◆ **Description of the task**: The answer should be one number: how many lines in the records below contain the word "under".

◆ **Input data**:
PBE+U predicts that Ga$_2$Ni$_2$O$_5$ (space group P6$_3$/mmc, hexagonal) has an a-axis length of 3.224 Å and a c-axis lattice parameter of 22.22 Å.

PBE predicts that Ni5AgIn6 (space group Pmmm) has an a-axis length of 4.427 Å, a b lattice parameter of 5.480 Å, a c-axis lattice parameter of 9.172 Å, a density of 8.135 g/cm^3, a mean distance to the closest neighbouring atom of 2.651 Å and a distance from nickel to the closest atom in its first coordination shell of 2.601 Å.

PBE gives LuLaO$_3$ (space group P3m1, trigonal) (+1.5% (0001) biaxial strain) an a-axis length of 3.842 Å, a c-axis lattice parameter of 17.62 Å, a density of 8.001 g/cm^3, a mean distance to the closest neighbouring atom of 2.336 Å, a distance from oxygen to the closest atom in its first coordination shell of 2.168 Å and a maximum first-shell bond length around oxygen of 3.140 Å.

PBEsol predicts that InCd (space group Pmmn, orthorhombic) has an a-axis length of 3.220 Å, a b lattice parameter of 4.410 Å, a c-axis lattice parameter of 6.466 Å, a density of 8.219 g/cm^3, a mean distance to the closest neighbouring atom of 3.115 Å and a distance from indium to the closest atom in its first coordination shell of 3.121 Å.

PBE gives Tb3IrNi2Ga8 (space group Immm) an a-axis length of 4.159 Å, a b lattice parameter of 9.846 Å and a c-axis lattice parameter of 12.07 Å.

PBE gives Mn$_4$Ca$_4$P$_3$ (space group Cmcm, orthorhombic) an a-axis length of 4.036 Å, a b lattice parameter of 10.80 Å and a c-axis lattice parameter of 19.25 Å.

PBE predicts that ordered YTa$_{0.5}$Nb$_{0.5}$O$_4$ (space group P2, monoclinic) (under uniaxial strain of +3% in the [010] direction) has an a-axis length of 5.114 Å, a b lattice parameter of 5.673 Å, a c-axis lattice parameter of 5.300 Å, a density of 6.290 g/cm^3, a mean distance to the closest neighbouring atom of 1.983 Å and a distance from niobium to the closest atom in its first coordination shell of 1.866 Å.

PBE predicts that Co$_3$La$_2$ (space group Cmce, orthorhombic) (under uniaxial strain of +3% in the [100] direction) has an a-axis length of 4.912 Å, a b lattice parameter of 10.41 Å, a c-axis lattice parameter of 7.514 Å, a density of 7.856 g/cm^3, a mean distance to the closest neighbouring atom of 2.616 Å and a distance from cobalt to the closest atom in its first coordination shell of 2.440 Å. When Co3La2 (Cmce) is measured, a = 4.853, b = 10.35, c = 7.801 Å (on the paper's own axes).

rev-vdW-DF2 predicts that MoVCl$_4$ (space group P2/m, monoclinic) has an a-axis length of 5.551 Å, a b lattice parameter of 3.290 Å, a c-axis lattice parameter of 6.267 Å, a density of 4.189 g/cm^3, a mean distance to the closest neighbouring atom of 2.447 Å and an angle β between the conventional lattice vectors a and c of 91.24 degrees.

PBE+U gives CaCrFeO4 (space group Pmmn) an a-axis length of 5.997 Å, a b lattice parameter of 11.16 Å and a c-axis lattice parameter of 5.169 Å.

PBEsol gives Ag (space group Fm-3m) (at 1.5 GPa) an a-axis length of 4.035 Å, a density of 10.91 g/cm^3, a mean distance to the closest neighbouring atom of 2.853 Å, a distance from silver to the closest atom in its first coordination shell of 2.853 Å, a maximum first-shell bond length around silver of 2.853 Å and a relative volume change of -1.210 %. In experiments on Ag (Fm-3m) at ambient pressure, the density is 10.5 g/cm³ (pure). In experiments on Ag (fcc, Fm-3m), a = 4.09 Å (in calcined multiphase oxide composite powder, XRD Rietveld refinement).

r2SCAN gives NiCoRuSi$_6$ (space group I4mm, tetragonal) an a-axis length of 3.773 Å, a c-axis lattice parameter of 16.89 Å, a density of 5.349 g/cm^3, a mean distance to the closest neighbouring atom of 2.319 Å, a distance from cobalt to the closest atom in its first coordination shell of 2.285 Å and a maximum first-shell bond length around cobalt of 2.313 Å.

PBEsol predicts that ordered MnSe$_{0.5}$Te$_{0.5}$ (space group C222, orthorhombic) has an a-axis length of 5.798 Å, a b lattice parameter of 5.971 Å, a c-axis lattice parameter of 5.920 Å, a density of 5.128 g/cm^3, a mean distance to the closest neighbouring atom of 2.511 Å and a distance from tellurium to the closest atom in its first coordination shell of 2.648 Å.

PBEsol predicts that CdSnPbBr6 (space group P312) (at 8 GPa) has an a-axis length of 6.740 Å, a c-axis lattice parameter of 6.223 Å, a density of 6.225 g/cm^3, a mean distance to the closest neighbouring atom of 2.687 Å and an average of the 6 shortest interatomic distances from the Cd site of 2.640 Å.

r2SCAN predicts that AlGa$_5$Sb$_6$ (space group P3m1, trigonal) (-1.5% (11-20) biaxial strain) has an a-axis length of 4.308 Å, a c-axis lattice parameter of 20.90 Å, a density of 5.404 g/cm^3, a mean distance to the closest neighbouring atom of 2.627 Å, a distance from gallium to the closest atom in its first coordination shell of 2.623 Å and a maximum first-shell bond length around gallium of 2.652 Å.

PBEsol gives NiFeB$_2$ (space group Amm2, orthorhombic) (+0.5% (001) biaxial strain) an a-axis length of 3.005 Å, a b lattice parameter of 2.870 Å, a c-axis lattice parameter of 7.245 Å, a density of 7.238 g/cm^3, a mean distance to the closest neighbouring atom of 1.950 Å and a distance from iron to the closest atom in its first coordination shell of 2.083 Å.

◆ **Reply**: 2